Extended Data Fig. 5: Subtype deep branching and comparison of FBP and TBE using medium-sized HIV datasets.
From: Renewing Felsenstein’s phylogenetic bootstrap in the era of big data

As the taxa were randomly drawn from the full dataset, the supports and findings show some fluctuations. a, b, Trees obtained with two of the medium-sized datasets; branches with FBP > 70%: yellow dots; branches with TBE > 70%: blue dots; subtype clades: red stars, filled if support > 70% (see Methods and Fig. 1 legend for further details). c, Deep branching of the subtypes19 and supports obtained on the full dataset (see also Fig. 1). Rare subtypes (H, J and K) are absent in the medium-sized datasets, and the subtype clades are almost perfectly recovered (only one incorrect taxon in A clade for both trees).

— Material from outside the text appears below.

"above_valence_band_eV": {"HSE06": 0.91, "PBE0": 1.28, "r2SCAN": 0.31, "r2SCAN_in_the_large_cell": 0.32}, "below_conduction_band_in_HSE06_eV": 4.78}, {"transition": "(0/-2)", "above_valence_band_eV": {"HSE06": 2.48, "PBE0": 2.87, "r2SCAN": 1.65, "r2SCAN_in_the_large_cell": 1.66}, "below_conduction_band_in_HSE06_eV": 3.2}], "levels_of_metastable_charges_between": [{"transition": "(0/-1)", "above_valence_band_eV": {"HSE06": 2.88, "PBE0": 3.26, "r2SCAN": 1.93, "r2SCAN_in_the_large_cell": 1.95}, "below_conduction_band_in_HSE06_eV": 2.81}, {"transition": "(-1/-2)", "above_valence_band_eV": {"HSE06": 2.09, "PBE0": 2.47, "r2SCAN": 1.38, "r2SCAN_in_the_large_cell": 1.37}, "below_conduction_band_in_HSE06_eV": 3.6}]}}, "states": [{"method": "HSE06", "charge": 2, "stable_for_fermi_levels_eV": [0.0, 0.55], "net_spin_μB": 0, "structure": "One Si lies 0.62 Å from a 7-fold site of Hf, with 5 O at 1.68 to 1.89 Å. One O lies between the sites, with 2 O at 1.41 to 1.42 Å and 1 Hf at 2.63 Å. Those two atoms are 2.52 Å apart.", "energy_eV": {"HSE06": 14524.618}, "of_which_Kumagai_Oba_correction_eV": 0.072, "nearest_atoms": ["Si -1.03 -0.13 0.72", "O 1.03 0.13 -0.72", "O 0.49 1.39 -0.41", "O 0.73 -0.74 0.36", "O -1.75 -1.39 1.56", "O -2.21 1.06 1.04", "O -1.52 -0.89 -0.78", "O -0.13 0.62 2.06", "O 1.48 -1.88 -2.11", "O 0.91 0.85 -3.13", "O 3.29 1.21 -1.40", "Hf 2.59 -0.28 -2.80", "O 2.78 1.24 1.22", "Hf 2.26 2.77 -0.18", "O -1.94 1.45 -1.63", "Hf 2.23 -2.57 -0.26"], "next_state_found": {"method": "HSE06", "higher_by_eV": {"HSE06": 0.21}, "net_spin_μB": 0, "structure": "One O lies between the sites, with 2 O at 1.41 to 1.42 Å and 2 Hf at 2.36 to 2.43 Å. One Si lies 0.60 Å from a 7-fold site of Hf, with 4 O at 1.67 to 1.76 Å. Those two atoms are 2.80 Å apart."}}, {"method": "HSE06", "charge": 1, "stable_for_fermi_levels_eV": [0.55, 1.14], "net_spin_μB": 1, "structure": "One Si lies 0.63 Å from a 7-fold site of Hf, with 6 O at 1.72 to 1.88 Å. One O lies 0.94 Å from a 3-fold site of O, with 1 O at 1.31 Å, 1 Si at 1.83 Å and 1 Hf at 2.68 Å. Those two atoms are 1.83 Å apart. Its largest moments, in μB, are 0.52 on O and 0.35 on O.", "energy_eV": {"HSE06": 14525.163}, "of_which_Kumagai_Oba_correction_eV": -0.06, "nearest_atoms": ["Si -0.50 -0.53 0.56", "O 0.50 0.53 -0.56", "O 0.57 1.78 -0.19", "O -1.45 -1.67 1.43", "O 1.06 -1.37 0.57", "O 0.22 0.34 1.98", "O -1.12 -1.32 -0.96", "O -1.83 0.76 0.90", "O -1.60 1.19 -1.75", "Hf -0.03 2.16 -2.62", "O 1.20 0.65 -3.22", "Hf 2.62 2.60 -0.29"], "next_state_found": {"method": "HSE06", "higher_by_eV": {"HSE06": 0.3}, "net_spin_μB": 1, "structure": "One O lies between the sites, with 1 O at 1.35 Å, 1 Si at 1.82 Å and 1 Hf at 2.64 Å. One Si lies 0.65 Å from a 7-fold site of Hf, with 5 O at 1.67 to 1.82 Å. Those two atoms are 1.82 Å apart. Its largest moments, in μB, are 0.46 on O, 0.36 on O and 0.11 on O."}}, {"method": "HSE06", "charge": 0, "stable_for_fermi_levels_eV": [1.14, 2.48], "net_spin_μB": 0, "structure": "One Si lies 0.48 Å from a 7-fold site of Hf, with 5 O at 1.67 to 1.83 Å. One O lies 0.94 Å from a 4-fold site of O, with 1 O at 1.40 Å, 1 Si at 1.82 Å and 2 Hf at 2.32 to 2.74 Å. Those two atoms are 1.82 Å apart. Of the host's other atoms, these have drawn apart: Hf–O from 2.25 to 2.95 Å.", "energy_eV": {"HSE06": 14526.306}, "of_which_Kumagai_Oba_correction_eV": 0, "nearest_atoms": ["O -0.44 -0.42 -0.68", "Si 0.44 0.42 0.68", "O -0.27 -1.82 -0.65", "O 1.17 1.63 -0.23", "O 0.93 0.87 2.26", "O 1.68 -0.80 0.74", "O -1.12 1.20 1.22", "O -1.24 1.57 -1.52", "Hf -1.70 -0.13 -2.60", "O -1.09 -1.47 1.77", "Hf -2.13 -2.43 0.11", "O -2.75 -1.70 -1.79", "O -0.14 -1.37 -3.49"], "next_state_found": {"method": "HSE06", "higher_by_eV": {"HSE06": 0.07}, "net_spin_μB": 0, "structure": "One O lies between the sites, with 1 O at 1.42 Å, 1 Si at 1.74 Å and 1 Hf at 2.45 Å. One Si lies 0.68 Å from a 7-fold site of Hf, with 5 O at 1.65 to 1.81 Å. Those two atoms are 1.74 Å apart."}}, {"method": "HSE06", "charge": -1, "stable_for_fermi_levels_eV": null, "net_spin_μB": 1, "structure": "One Si lies 0.71 Å from a 7-fold site of Hf, with 4 O at 1.63 to 1.65 Å. One O lies between the sites, with 1 Si at 1.63 Å, 4 O at 1.98 to 2.55 Å and 1 Hf at 2.23 Å. Those two atoms are 1.63 Å apart. Its largest moments, in μB, are 0.47 on O and 0.46 on O.", "energy_eV": {"HSE06": 14529.341}, "of_which_Kumagai_Oba_correction_eV": 0.233}, {"method": "HSE06", "charge": -2, "stable_for_fermi_levels_eV": [2.48, 5.34], "net_spin_μB": 0, "structure": "One O lies between the sites, with 4 Hf at 2.18 to 2.25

FBP supports are higher when using medium-sized datasets than when using the full dataset (for example, 58% and 99% for subtype B, versus 3% in Fig. 1). However, some subtype clades (for example, D) have moderate FBP support, though the clade matches the subtype perfectly. When using TBE, all subtype supports are higher than 95%. The deep branching is the same for all full and medium-sized datasets, and is identical to that found in a previous study19, but is not supported by FBP, whereas TBE is larger than 70% for every branch (or path in Fig. 1). Again, the Indian and East African sub-epidemics of subtype C are supported by TBE, but not by FBP.